Zakayev’s and Boris’s extradition hearings—the two intertwined cases that tested the reach of the Kremlin and proved far more difficult than the average political assassination—lasted from April to November 2003. They were so beset with bizarre twists, unexpected developments, and odd coincidences that they eventually convinced me to believe in Sasha’s constant stream of conspiracy theories. They unfolded in parallel with our investigation of the Moscow bombings and growing suspicions about the theater siege. The improbable in one reinforced the unbelievable in the other, until I felt as if my life had turned into a made-for-television espionage thriller.
The most bizarre of all was an incident with a man I’ll call Pavel. At a bail hearing for Boris on April 2, his security guards, a squad of French Foreign Legion veterans, spotted a tall, skinny man with a wrinkled face, perhaps age fifty, in a gray suit. They had also noticed him earlier that day skulking around Boris at the Russian Economic Forum. They kept an eye on him. Then Sasha noticed him talking to a Russian by the name of Nikita, who was part of Boris’s retinue. The man came up to Nikita outside of the courthouse to introduce himself. He was a small businessman from Kazakhstan, living in London. The chat with Nikita did not last long and did not get much beyond the introduction.
Pavel appeared again at Boris’s next court hearing, on May 13. As soon as he could, Sasha converged on him like a tornado.
“Confess!” he blustered. “Who sent you to spy on us?”
Remarkably, Pavel did confess. He was moonlighting for the Russian Embassy, he said, entrapped by the FSB. He wanted to switch sides and work with us. Several days later Sasha brought him to meet me in a Starbucks café on Leicester Square.

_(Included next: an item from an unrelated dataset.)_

7.3, 12.751], [1.075, 2.762, 12.63], [-4.212, 4.07, 12.795], [-0.912, 0.836, 12.812], [-2.225, 6.012, 12.839], [-5.473, 9.304, 12.889], [-9.083, 8.995, 14.506], [-0.6, 4.315, 14.521], [-2.554, 2.448, 14.546], [-3.843, 7.663, 14.594], [-7.167, 10.935, 14.58], [-5.842, 5.667, 14.613], [-6.4, 8.376, 15.19], [0.132, 1.8, 15.186], [-8.389, 6.436, 15.197], [-3.154, 5.101, 15.189], [2.038, 3.795, 15.158], [-1.18, 7.031, 15.24], [-7.144, 4.383, 17.105], [-10.419, 7.625, 17.067], [-1.934, 3.034, 17.084], [-5.177, 6.335, 17.072], [-8.464, 9.592, 17.049], [0.02, 4.995, 17.041], [-5.792, 8.995, 17.712], [-1.227, 0.491, 17.682], [-4.469, 3.771, 17.713], [-7.752, 7.044, 17.698], [0.742, 2.45, 17.689], [-2.507, 5.729, 17.698], [-4.159, 7.358, 19.485], [-7.431, 10.625, 19.473], [-2.854, 2.114, 19.509], [-6.119, 5.404, 19.497], [-9.378, 8.668, 19.476], [-0.892, 4.078, 19.488], [-8.798, 5.983, 20.128], [-0.292, 1.424, 20.096], [-3.53, 4.699, 20.12], [-6.841, 7.952, 20.14], [1.668, 3.384, 20.123], [-1.584, 6.666, 20.129]]}}], "notes_on_the_results": {"notes": ["at hole barriers under 0.13 eV the Fermi level is inside r²SCAN's own valence band, whose holes may hold the barrier up", "in 1 of its 2 cells the two crystals have mixed, so the interface isn't abrupt: the barrier there is that of the mixed layer found, and not of the contact's own crystal and face, and the interface energy includes the heat of that reaction, as far as this thin cell and short search let it go", "the search could add or remove atoms at the chemical potentials given, as if from a reservoir, and the interface energy includes what that gained; had the two crystals been their only source, with pure elements left over, the same cells would give 0.82 J/m², or less if those elements reacted in turn", "in cells 1 and 2 the thin contact has sheared, changed its structure or lost its order, as most atoms in its middle have left its crystal's sites, and the interface energy includes what that gained"]}, "run_times": ["structure search with the learned potential PET-MAD, 3 runs (158 to 188 atoms): 831 to 1,024 s each on 16 vCPUs (AMD EPYC, Intel Xeon).", "r²SCAN relaxation in our DFT code, 2 runs (158 to 188 atoms): 1,383 to 1,734 s each on 16 vCPUs (AMD EPYC).", "r²SCAN single point in our DFT code (188 atoms): 731 s on 60 vCPUs (Intel Xeon).", "r²SCAN single point in our DFT code (158 atoms): 379 s on 16 vCPUs (Intel Xeon)."]}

Pavel said that he had been recruited by the KGB while working as a Kremlin driver in the Brezhnev era. When the Soviet Union collapsed, he thought his relationship with Kontora was over. He started a business but came into conflict with some gangsters and had to flee for his life to Kazakhstan. From there he somehow got to London in 1999, where he applied for asylum and started a small trading company. His asylum was still pending, but in 2002 he was approached in a London park by two Russian diplomats who called out his old KGB code name.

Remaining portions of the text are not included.